The president also addressed other issues on his agenda, including the administration's efforts to curb gun violence in the wake of last month's shooting massacre in Newtown, Connecticut.
Mr Obama said he will meet Vice President Joe Biden, who will recommend a series "sensible, common sense steps" that can be taken. The president said he will present specifics later in the week.
Mr Biden led a panel tasked with creating proposals to reduce violence after the December shooting that killed 20 children and six educators.
The president said stronger background checks, a meaningful ban on assault weapons and limits on high-capacity ammunition magazines are all ideas he thinks make sense. He added that he is not sure how many of those measures can pass Congress.
On the debt ceiling, Mr Obama said Republicans who want to dramatically cut spending in return for raising US borrowing limits "will not collect a ransom in exchange for not crashing the economy".
He said: "The full faith and credit of the United States of America is not a bargaining chip. And they better decide quickly because time is running short."
"We are not a deadbeat nation," he declared.
Until the partisan fight over the debt ceiling broke out in 2011, the limit on borrowing had been increased by Congress as a matter of course.
But with a surge in Tea Party Republicans elected to the House of Representatives in 2010, the opposition party has sought to use the power over the debt to enforce its desires for smaller government and spending cuts.
Mr Obama said he was willing to consider future deficit cuts, but only if they are done independently from a vote to raise the $16.4trn (£10.2trn) debt limit.

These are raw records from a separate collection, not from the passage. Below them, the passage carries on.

{"compound": "PtIr on amorphous HfO2", "method": "ML-r2SCAN", "remark": "a learned potential made the glass; this method failed a lab check", "Φ_m,eff [eV]": 5.0}
{"compound": "Fe1 O8 Rh3(001)", "space_group": "Immm, No. 71", "method": "ML-PBEsol", "specific surface energy [J/m2]": 1.3}
{"compound": "Ag2 Cl6 K1 Y1", "space_group": "R3, No. 146", "method": "ML-r2SCAN+rVV10", "m_e* [m0]": 0.5}
{"compound": "YAg5Al2", "space_group": "Immm", "method": "ML-r2SCAN", "predicted VBM–CBM gap [eV]": 0.0}
{"compound": "amorphous (In2O3)0.377(WO3)0.449(Al2O3)0.072(GeO2)0.101", "method": "ML-r2SCAN", "remark": "a learned potential made the glass", "DC dielectric constant": 13}
{"compound": "Pt2 Sc1 Zn3 Zr3", "space_group": "P-62m, No. 189", "method": "ML-r2SCAN", "shear elastic modulus [GPa]": 47}
{"compound": "Pt1 S2", "space_group": "P-3m1, No. 164", "system": "Pt-site Sc", "method": "ML-r2SCAN+rVV10 with HSE06 band edges", "remark": "further charges may be stable", "acceptor ionization energy (0/-) [eV]": 0.0}
{"compound": "Cr3C(010) (Pnma) on AlF3(01-12) (R-3c)", "method": "ML-r2SCAN+rVV10", "remark": "this method failed a lab check", "work per unit area to separate the interface into two free surfaces [J/m2]": 1.2}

Q: What does ML-r2SCAN+rVV10 with HSE06 band edges give for ZrW2(100) deposited on SrAs(10-10) (remark: this method failed a lab check)?
A: The p-type SBH is 0.71 eV.

Task: estimate the ML-r2SCAN+rVV10 with HSE06 band edges result for TaRu(101) deposited on ZnAs(100) (remark: this method failed a lab check).
Answer: p-type SBH 0.31 eV

Q: What does ML-r2SCAN+rVV10 with HSE06 band edges give for NbGe2(10-11) deposited on GaSb(110) (remark: this method failed a lab check)?
A: The p-type SBH is 0.17 eV.

Q: What does ML-r2SCAN+rVV10 with HSE06 band edges give for PdCoO2(0001) deposited on ZnTe(110) (remark: this method failed a lab check)?
A: The p-type SBH is 1.02 eV.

According to ML-DFT-r2SCAN, an amorphous SiO2–HfO2 dielectric stack incorporating a layer of B–Bi–O with cation fractions of 50% B and 50% Bi (remark: a learned potential made the glass; this method failed a lab check; the HfO2 is largely crystalline) has a threshold shift of -0.603 V. According to ML-DFT-r2SCAN, SiO2/HfO2 (amorphous, oxide dipole layer with Mg/Li = 50/50, Mg + Li dose: 3.6×10¹⁴ atoms/cm²) (remark: a learned potential made the glass; this method failed a lab check; the HfO2 is largely crystalline) has a threshold shift of -0.648 V. At the ML-DFT-r2SCAN level, an amorphous SiO2–HfO2 dielectric stack incorporating a layer of Pm–V–O with cation fractions of 75% Pm and 25% V (remark: a learned potential made the glass; this method failed a lab check; the HfO2 is largely crystalline) shows a threshold shift of -0.419 V. According to ML-DFT-r2SCAN, an amorphous SiO2–HfO2 dielectric stack incorporating a layer of Ge–Ba–O with cation fractions of 75% Ge and 25% Ba (remark: a learned potential made the glass; this method failed a lab check; the HfO2 is largely crystalline) has a threshold shift of -0.517 V. According to ML-DFT-r2SCAN, an amorphous SiO2–HfO2 dielectric stack incorporating a layer of Eu–Mg–O with cation fractions of 75% Eu and 25% Mg (remark: a learned potential made the glass; this method failed a lab check; the HfO2 is largely crystalline) has a threshold shift of -0.402 V. At the ML-DFT-r2SCAN level, a-SiO2/GeO_x/a-HfO2 (remark: a learned potential made the glass; this method failed a lab check; the HfO2 is largely crystalline) shows a threshold shift of -0.060 V. At the ML-DFT-r2SCAN level, amorphous SiO2/HfO2 with an oxide layer of 75% Na and 25% Mg (remark: a learned potential made the glass; this method failed a lab check; the HfO2 is largely crystalline) shows a threshold shift of -1.325 V. At the ML-DFT-r2SCAN level, amorphous SiO2/HfO2 with an oxide layer of 75% Ho and 25% U (remark: a learned potential made the glass; this method failed a lab check; the HfO2 is largely crystalline) shows a threshold shift of -0.231 V. According to ML-DFT-r2SCAN, an amorphous SiO2–HfO2 dielectric stack incorporating a layer of Ac–Dy–O with cation fractions of 75% Ac and 25% Dy (remark: a learned potential made the glass; this method failed a lab check; the HfO2 is largely crystalline) has a threshold shift of -0.550 V. According to ML-DFT-r2SCAN, amorphous SiO2/HfO2 with an oxide layer of 75% Ho and 25% Ba (remark: a learned potential made the glass; this method failed a lab check; the HfO2 is largely crystalline) has a threshold shift of -0.663 V. At the ML-DFT-r2SCAN level, an amorphous SiO2–HfO2 dielectric stack incorporating a layer of Gd–Ga–O with cation fractions of 50% Gd and 50% Ga (remark: a learned potential made the glass; this method failed a lab check; the HfO2 is largely crystalline) shows a threshold shift of -0.210 V. At the ML-DFT-r2SCAN level, an amorphous SiO2–HfO2 dielectric stack incorporating a layer of Cs–Lu–O with cation fractions of 75% Cs and 25% Lu (remark: a learned potential made the glass; this method failed a lab check; the HfO2 is largely crystalline) shows a threshold shift of -1.739 V. According to ML-DFT-r2SCAN, amorphous SiO2/HfO2 with an oxide layer of 75% V and 25% P (remark: a learned potential made the glass; this method failed a lab check; the HfO2 is largely crystalline) has a threshold shift of -0.303 V. At the ML-DFT-r2SCAN level, an amorphous SiO2–HfO2 dielectric stack incorporating a layer of Rb–Gd–O with cation fractions of 75% Rb and 25% Gd (remark: a learned potential made the glass; this method failed a lab check; the HfO2 is largely crystalline) shows a threshold shift of -1.721 V. According to ML-DFT-r2SCAN, an amorphous SiO2–HfO2 dielectric stack incorporating a layer of Ag–Ta–O with cation fractions of 50% Ag and 50% Ta (remark: a learned potential made the glass; this method failed a lab check; the HfO2 is largely crystalline) has a threshold shift of -0.670 V. At the ML-DFT-r2SCAN level, an amorphous SiO2–HfO2 dielectric stack incorporating a layer of Ca–Pr–O with cation fractions of 50% Ca and 50% Pr (remark: a learned potential made the glass; this method failed a lab check; the HfO2 is largely crystalline) shows a threshold shift of -0.777 V. At the ML-DFT-r2SCAN level, an amorphous SiO2–HfO2 dielectric stack incorporating a layer of Ga–Pb–O with cation fractions of 50% Ga and 50% Pb (remark: a learned potential made the glass; this method failed a lab check; the HfO2 is largely crystalline) shows a threshold shift of -0.560 V. At the ML-DFT-r2SCAN level, amorphous SiO2/HfO2 with an oxide layer of Gd, at 10.9×10¹⁴ cations/cm² (remark: a learned potential made the glass; this method failed a lab check; the HfO2 is largely crystalline) shows a threshold shift of -0.446 V. At the ML-DFT-r2SCAN level, an amorphous SiO2–HfO2 dielectric stack incorporating a layer of Sn–Te–O with cation fractions of 50% Sn and 50% Te (remark: a learned potential made the glass; this method failed a lab check; the HfO2 is largely crystalline) shows a threshold shift of -0.415 V. According to ML-DFT-r2SCAN, an amorphous SiO2–HfO2 dielectric stack incorporating a layer of La–Zr–O with cation fractions of 50% La and 50% Zr (remark: a learned potential made the glass; this method failed a lab check; the HfO2 is largely crystalline) has a threshold shift of -0.400 V. According to ML-DFT-r2SCAN, an amorphous SiO2–HfO2 dielectric stack incorporating a layer of Ga–Tc–O with cation fractions of 50% Ga and 50% Tc (remark: a learned potential made the glass; this method failed a lab check; the HfO2 is largely crystalline) has a threshold shift of -0.064 V. At the ML-DFT-r2SCAN level, an amorphous SiO2–HfO2 dielectric stack incorporating a layer of Ba–Yb–O with cation fractions of 50% Ba and 50% Yb (remark: a learned potential made the glass; this method failed a lab check; the HfO2 is largely crystalline) shows a threshold shift of -0.917 V. According to ML-DFT-r2SCAN, an amorphous SiO2–HfO2 dielectric stack incorporating a layer of Ta–Ag–O with cation fractions of 75% Ta and 25% Ag (remark: a learned potential made the glass; this method failed a lab check; the HfO2 is largely crystalline) has a threshold shift of -0.496 V. According to ML-DFT-r2SCAN, an amorphous SiO2–HfO2 dielectric stack incorporating a layer of Ge–Pb–O with cation fractions of 50% Ge and 50% Pb (remark: a learned potential made the glass; this method failed a lab check; the HfO2 is largely crystalline) has a threshold shift of -0.610 V. At the ML-DFT-r2SCAN level, an amorphous SiO2–HfO2 dielectric stack incorporating a layer of Dy–Ti–O with cation fractions of 50% Dy and 50% Ti (remark: a learned potential made the glass; this method failed a lab check; the HfO2 is largely crystalline) shows a threshold shift of -0.193 V. At the ML-DFT-r2SCAN level, an amorphous SiO2–HfO2 dielectric stack incorporating a layer of Ga–Y–O with cation fractions of 50% Ga and 50% Y (remark: a learned potential made the glass; this method failed a lab check; the HfO2 is largely crystalline) shows a threshold shift of -0.173 V. At the ML-DFT-r2SCAN level, amorphous SiO2/HfO2 with an oxide layer of 75% In and 25% B (remark: a learned potential made the glass; this method failed a lab check; the HfO2 is largely crystalline) shows a threshold shift of -0.133 V. At the ML-DFT-r2SCAN level, SiO2/HfO2 (amorphous, oxide dipole layer with Po/Tm = 50/50, Po + Tm dose: 10.9×10¹⁴ atoms/cm²) (remark: a learned potential made the glass; this method failed a lab check; the HfO2 is largely crystalline) shows a threshold shift of -0.720 V. At the ML-DFT-r2SCAN level, an amorphous SiO2–HfO2 dielectric stack incorporating a layer of Cs–Zr–O with cation fractions of 75% Cs and 25% Zr (remark: a learned potential made the glass; this method failed a lab check; the HfO2 is largely crystalline) shows a threshold shift of -1.700 V. At the ML-DFT-r2SCAN level, an amorphous SiO2–HfO2 dielectric stack incorporating a layer of Ac–Sm–O with cation fractions of 50% Ac and 50% Sm (remark: a learned potential made the glass; this method failed a lab check; the HfO2 is largely crystalline) shows a threshold shift of -0.558 V. According to ML-DFT-r2SCAN, SiO2/HfO2 (amorphous, oxide dipole layer with Nd/La = 50/50, Nd + La dose: 3.6×10¹⁴ atoms/cm²) (remark: a learned potential made the glass; this method failed a lab check; the HfO2 is largely crystalline) has a threshold shift of -0.621 V.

The president spoke less than a week before his inauguration for a second term, and several days after he signed legislation that narrowly averted a "fiscal cliff" of automatic spending cuts and across-the-board tax increases.
Combined with other bills he signed earlier in the term, he said he and Congress have reduced deficits by about $2.5trn over a decade, somewhat less than the $4trn he said is necessary to get them down to a manageable size.
Failure to raise the debt limit would put the United States into a first-ever default, a step that Mr Obama said could "blow up the economy".
Congressional Democrats have recently urged the president to lift the debt limit unilaterally. He said - as he has before - that he will not do it, that Congress had voted for the spending that resulted in federal borrowing, and should now agree to pay the bill.